(TASK REQUIREMENTS):
Print nothing except the lines of the listing below from the line with "S 9.517 -4.025 9.068" to the line with "Cu -2.74 -5.538 -2.69", each exactly as written, both ends included.

========

Relaxed structures: Cu2HgGeS4

The amount of Pt in Cu2HgGeS4 was varied, by putting it in place of one Cu atom in cells of 40 and 16 atoms. In each cell the atoms and the lattice relaxed.

Cu2HgGeS4 (I-42m), relaxed in LDA (GPAW):
{"group": "I-42m", "cell": {"a": 5.408, "c": 10.386}, "sites": [["Cu", "4d", 0, 0.5, 0.25], ["Ge", "2b", 0, 0, 0.5], ["Hg", "2a", 0, 0, 0], ["S", "8i", 0.2281, 0.2281, 0.6371]]}

Cu2HgGeS4 (I-42m), relaxed in r2SCAN+D3(BJ) (our DFT code):
{"group": "I-42m", "cell": {"a": 5.479, "c": 10.426}, "sites": [["Cu", "4d", 0, 0.5, 0.25], ["Ge", "2b", 0, 0, 0.5], ["Hg", "2a", 0, 0, 0], ["S", "8i", 0.2254, 0.2254, 0.6353]]}

Pt substituting for Cu in Cu2HgGeS4 (I-42m), 10% Pt, relaxed in r2SCAN (our DFT code) (doubtful: the cells may differ in a second way, such as a distortion that only some of them made, so their differences needn't come from the stated change):
40
Lattice="2.7478 -8.3178 5.192 8.2524 2.8185 5.2593 -2.7415 8.3792 5.2848" pbc="T T T"
Pt 2.417 -0.117 2
Cu -0.159 2.942 2.732
S 1.251 -1.214 3.763
S 4.307 1.246 3.825
S 1.271 4.305 3.867
Hg 2.785 -2.71 5.201
Ge 0.03 0.052 5.224
Hg 2.85 2.754 5.216
Ge 0.019 5.546 5.243
Ge 5.524 0.055 5.258
Hg -2.563 8.219 5.393
S 4.074 -6.516 6.626
S 1.295 6.773 6.642
S 4.275 -1.206 6.656
S 1.247 1.312 6.653
S 6.739 1.265 6.715
S -1.222 4.338 6.7
S 4.276 4.347 6.687
Cu 5.515 -2.753 7.832
Cu 8.263 0.017 7.931
Cu 2.752 0.056 7.853
Cu 0.018 2.817 7.908
Cu 5.49 2.806 7.882
Cu 2.787 5.609 7.903
S 1.542 -1.548 8.98
S 9.577 -4.029 9.134
S 7.017 -1.52 9.067
S 3.968 1.574 9.099
S 1.534 4.114 9.079
S 6.993 4.088 9.079
S 3.999 7.151 9.126
Ge 8.297 -2.753 10.473
Hg 5.576 0.101 10.461
Ge 2.782 2.889 10.518
Hg 5.539 5.647 10.533
S 9.438 -1.375 11.85
S 7.005 1.65 11.905
S 4.045 4.118 11.935
Cu 8.189 0.099 13.087
Cu 5.55 2.884 13.206

Pt substituting for Cu in Cu2HgGeS4 (I-42m), 10% Pt, relaxed in PBEsol (our DFT code) (doubtful: the cells may differ in a second way, such as a distortion that only some of them made, so their differences needn't come from the stated change):
40
Lattice="2.7136 -8.2554 5.1734 8.1516 2.7841 5.2184 -2.7256 8.3045 5.2565" pbc="T T T"
Pt 2.474 -0.061 2.054
Cu -0.171 2.921 2.727
S 1.244 -1.225 3.724
S 4.185 1.209 3.727
S 1.262 4.264 3.83
Hg 2.732 -2.709 5.165
Ge 0.019 0.027 5.203
Ge 5.441 0.047 5.199
Hg 2.807 2.719 5.18
Ge 0.007 5.505 5.224
Hg -2.499 8.143 5.407
S 4.016 -6.462 6.621
S 4.198 -1.216 6.622
S 1.233 1.308 6.632
S 1.305 6.723 6.623
S 6.664 1.261 6.672
S -1.235 4.29 6.693
S 4.204 4.277 6.653
Cu 5.431 -2.736 7.784
Cu 2.707 0.04 7.802
Cu 5.419 2.764 7.827
Cu 8.145 0.002 7.871
Cu -0.014 2.769 7.87
Cu 2.752 5.528 7.86
S 1.497 -1.521 8.929
S 6.907 -1.507 9
S 3.925 1.534 9.02
S 6.889 4.045 9.003
S 1.48 4.07 9.013
S 3.949 7.06 9.047
S 9.477 -4.044 9.08
Ge 8.189 -2.75 10.41
Hg 5.487 0.087 10.403
Ge 2.743 2.851 10.46
Hg 5.469 5.582 10.462
S 9.32 -1.363 11.804
S 6.876 1.614 11.865
S 3.994 4.096 11.889
Cu 8.07 0.088 13.014
Cu 5.437 2.841 13.148

Pt substituting for Cu in Cu2HgGeS4 (I-42m), 10% Pt, relaxed in r2SCAN+D3(BJ) (our DFT code) (doubtful: the cells may differ in a second way, such as a distortion that only some of them made, so their differences needn't come from the stated change):
40
Lattice="2.7296 -8.2862 5.1537 8.197 2.8057 5.2176 -2.728 8.347 5.2475" pbc="T T T"
Pt 2.423 -0.093 1.988
Cu -0.172 2.938 2.723
S 1.246 -1.21 3.735
S 4.261 1.226 3.773
S 1.263 4.287 3.84
Hg 2.767 -2.707 5.159
Ge 0.029 0.049 5.185
Ge 5.483 0.05 5.211
Hg 2.835 2.739 5.172
Ge 0.018 5.527 5.209
Hg -2.534 8.187 5.365
S 4.04 -6.473 6.582
S 4.239 -1.203 6.607
S 1.237 1.31 6.604
S 4.243 4.324 6.638
S 1.293 6.745 6.601
S 6.692 1.261 6.66
S -1.22 4.327 6.661
Cu 5.471 -2.744 7.77
Cu 2.728 0.056 7.795
Cu 5.448 2.787 7.82
Cu 2.773 5.581 7.849
Cu 8.204 0.019 7.874
Cu 0.009 2.8 7.851
S 1.528 -1.543 8.91
S 6.963 -1.517 8.995
S 3.937 1.565 9.029
S 1.518 4.094 9.008
S 6.941 4.065 9.004
S 9.517 -4.025 9.068
S 3.973 7.117 9.057
Ge 8.24 -2.747 10.392
Hg 5.533 0.096 10.383
Ge 2.762 2.878 10.442
Hg 5.512 5.623 10.456
S 9.368 -1.366 11.76
S 6.948 1.645 11.818
S 4.017 4.108 11.85
Cu 8.124 0.1 12.986
Cu 5.501 2.872 13.112

Pt substituting for Cu in Cu2HgGeS4 (I-42m), 10% Pt, relaxed in HSE06 (our DFT code) (doubtful: the cells may differ in a second way, such as a distortion that only some of them made, so their differences needn't come from the stated change):
40
Lattice="2.7768 -8.3198 5.2525 8.3008 2.8112 5.3283 -2.7426 8.3748 5.3214" pbc="T T T"
Pt 2.453 -0.173 2.029
Cu -0.125 2.923 2.732
S 1.286 -1.19 3.814
S 4.35 1.256 3.924
S 1.274 4.302 3.93
Hg 2.809 -2.694 5.26
Ge 0.046 0.065 5.257
Ge 5.562 0.058 5.329
Hg 2.87 2.773 5.269
Ge 0.02 5.538 5.299
Hg -2.659 8.254 5.371
S 4.115 -6.606 6.673
S 4.315 -1.213 6.699
S 1.275 1.299 6.673
S -1.219 4.321 6.716
S 4.322 4.341 6.729
S 1.32 6.733 6.694
S 6.794 1.255 6.767
Cu 5.562 -2.75 7.931
Cu 2.788 0.05 7.93
Cu 8.33 0.015 8.018
Cu 0.053 2.82 7.966
Cu 5.545 2.803 7.978
Cu 2.843 5.593 8.011
S 1.571 -1.533 9.138
S 9.615 -4.005 9.244
S 7.068 -1.511 9.215
S 4.001 1.568 9.238
S 1.561 4.104 9.212
S 7.045 4.09 9.222
S 4.044 7.157 9.256
Ge 8.35 -2.744 10.593
Hg 5.604 0.103 10.587
Ge 2.799 2.864 10.629
Hg 5.556 5.634 10.648
S 9.532 -1.397 11.947
S 7.096 1.627 11.982
S 4.066 4.083 12.024
Cu 8.295 0.086 13.235
Cu 5.618 2.865 13.311

Pt substituting for Cu in Cu2HgGeS4 (I-42m), 25% Pt, relaxed in r2SCAN (our DFT code):
16
Lattice="-2.7396 2.7693 -5.3349 2.7396 -2.7693 -5.3349 -5.4791 -5.5384 0" pbc="T T T"
S -4.013 -3.991 -9.272
S -1.514 -1.531 -9.208
Pt -2.74 -5.538 -7.989
Cu 0 -2.769 -7.987
Cu -2.74 0 -7.992
S -6.683 -4.315 -6.771
S -1.252 -4.207 -6.773
S 1.253 -1.331 -6.773
S -4.276 -1.224 -6.771
Ge -0.033 -5.495 -5.346
Hg -2.765 -2.699 -5.316
Ge 0.033 -0.044 -5.346
Hg -2.714 2.699 -5.316
S -4.206 -4.317 -3.937
S -1.226 -1.239 -3.873
Cu -2.74 -5.538 -2.69

Pt substituting for Cu in Cu2HgGeS4 (I-42m), 25% Pt, relaxed in PBEsol (our DFT code):
16
Lattice="-2.724 2.7454 -5.3138 2.724 -2.7454 -5.3138 -5.4419 -5.4847 0" pbc="T T T"
S -4.015 -3.972 -9.216
S -1.498 -1.502 -9.146
Cu -2.722 0.002 -7.948
S -6.654 -4.254 -6.754
S -1.252 -4.159 -6.772
S 1.255 -1.329 -6.772
S -4.233 -1.228 -6.754
Ge -0.035 -5.448 -5.321
Hg -2.725 -2.67 -5.303
Ge 0.038 -0.04 -5.321
Hg -2.72 2.673 -5.303
S -4.148 -4.255 -3.902
S -1.223 -1.24 -3.832
Cu -2.719 -5.486 -2.662
Pt -5.443 -2.741 -2.666
Cu -2.722 0.002 -2.663

Pt substituting for Cu in Cu2HgGeS4 (I-42m), 25% Pt, relaxed in LDA (GPAW):
16
Lattice="-2.7003 2.7226 -5.2744 2.7003 -2.7226 -5.2744 -5.3938 -5.4383 0" pbc="T T T"
S -3.985 -3.936 -9.146
S -1.482 -1.486 -9.074
Cu -5.396 -2.717 -7.909
Cu -2.699 0.002 -7.888
S -6.597 -4.216 -6.707
S -1.242 -4.119 -6.724
S 1.246 -1.323 -6.724
S -4.194 -1.219 -6.707
Ge -0.035 -5.399 -5.282
Hg -2.703 -2.648 -5.263
Ge 0.039 -0.043 -5.282
Hg -2.694 2.651 -5.263
S -4.106 -4.221 -3.871
S -1.215 -1.233 -3.799
Pt -5.396 -2.717 -2.651
Cu -2.699 0.002 -2.648

Pt substituting for Cu in Cu2HgGeS4 (I-42m), 25% Pt, relaxed in r2SCAN+D3(BJ) (our DFT code):
16
Lattice="-2.726 2.7571 -5.2968 2.726 -2.7571 -5.2968 -5.45 -5.5122 0" pbc="T T T"
S -3.999 -3.968 -9.206
S -1.506 -1.522 -9.139
Pt -2.725 -5.513 -7.941
Cu 0.001 -2.757 -7.935
Cu -2.726 0.001 -7.933
S -6.647 -4.294 -6.724
S -1.245 -4.184 -6.725
S 1.246 -1.329 -6.725
S -4.254 -1.217 -6.724
Ge -0.034 -5.468 -5.308
Hg -2.752 -2.683 -5.278
Ge 0.035 -0.046 -5.308
Hg -2.699 2.684 -5.278
S -4.176 -4.3 -3.91
S -1.219 -1.234 -3.842
Cu -2.725 -5.513 -2.662

Pt substituting for Cu in Cu2HgGeS4 (I-42m), 25% Pt, relaxed in HSE06 (our DFT code):
16
Lattice="-2.7356 2.7581 -5.3717 2.7356 -2.7581 -5.3717 -5.4949 -5.5397 0" pbc="T T T"
S -4.007 -4.012 -9.358
S -1.522 -1.537 -9.317
Pt -2.753 -5.534 -8.045
Cu -0.006 -2.764 -8.046
Cu -2.742 -0.006 -8.039
S -6.705 -4.31 -6.782
S -1.255 -4.226 -6.793
S 1.243 -1.302 -6.793
S -4.273 -1.241 -6.782
Ge -5.466 -5.567 -5.384
Ge -0.041 -5.5 -5.384
Hg -2.755 -2.723 -5.35
Hg -2.728 2.712 -5.35
S -4.235 -4.297 -3.986
S -1.225 -1.233 -3.945
Cu -2.753 -5.534 -2.709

========

(REPLY):
S 9.517 -4.025 9.068
S 3.973 7.117 9.057
Ge 8.24 -2.747 10.392
Hg 5.533 0.096 10.383
Ge 2.762 2.878 10.442
Hg 5.512 5.623 10.456
S 9.368 -1.366 11.76
S 6.948 1.645 11.818
S 4.017 4.108 11.85
Cu 8.124 0.1 12.986
Cu 5.501 2.872 13.112

Pt substituting for Cu in Cu2HgGeS4 (I-42m), 10% Pt, relaxed in HSE06 (our DFT code) (doubtful: the cells may differ in a second way, such as a distortion that only some of them made, so their differences needn't come from the stated change):
40
Lattice="2.7768 -8.3198 5.2525 8.3008 2.8112 5.3283 -2.7426 8.3748 5.3214" pbc="T T T"
Pt 2.453 -0.173 2.029
Cu -0.125 2.923 2.732
S 1.286 -1.19 3.814
S 4.35 1.256 3.924
S 1.274 4.302 3.93
Hg 2.809 -2.694 5.26
Ge 0.046 0.065 5.257
Ge 5.562 0.058 5.329
Hg 2.87 2.773 5.269
Ge 0.02 5.538 5.299
Hg -2.659 8.254 5.371
S 4.115 -6.606 6.673
S 4.315 -1.213 6.699
S 1.275 1.299 6.673
S -1.219 4.321 6.716
S 4.322 4.341 6.729
S 1.32 6.733 6.694
S 6.794 1.255 6.767
Cu 5.562 -2.75 7.931
Cu 2.788 0.05 7.93
Cu 8.33 0.015 8.018
Cu 0.053 2.82 7.966
Cu 5.545 2.803 7.978
Cu 2.843 5.593 8.011
S 1.571 -1.533 9.138
S 9.615 -4.005 9.244
S 7.068 -1.511 9.215
S 4.001 1.568 9.238
S 1.561 4.104 9.212
S 7.045 4.09 9.222
S 4.044 7.157 9.256
Ge 8.35 -2.744 10.593
Hg 5.604 0.103 10.587
Ge 2.799 2.864 10.629
Hg 5.556 5.634 10.648
S 9.532 -1.397 11.947
S 7.096 1.627 11.982
S 4.066 4.083 12.024
Cu 8.295 0.086 13.235
Cu 5.618 2.865 13.311

Pt substituting for Cu in Cu2HgGeS4 (I-42m), 25% Pt, relaxed in r2SCAN (our DFT code):
16
Lattice="-2.7396 2.7693 -5.3349 2.7396 -2.7693 -5.3349 -5.4791 -5.5384 0" pbc="T T T"
S -4.013 -3.991 -9.272
S -1.514 -1.531 -9.208
Pt -2.74 -5.538 -7.989
Cu 0 -2.769 -7.987
Cu -2.74 0 -7.992
S -6.683 -4.315 -6.771
S -1.252 -4.207 -6.773
S 1.253 -1.331 -6.773
S -4.276 -1.224 -6.771
Ge -0.033 -5.495 -5.346
Hg -2.765 -2.699 -5.316
Ge 0.033 -0.044 -5.346
Hg -2.714 2.699 -5.316
S -4.206 -4.317 -3.937
S -1.226 -1.239 -3.873
Cu -2.74 -5.538 -2.69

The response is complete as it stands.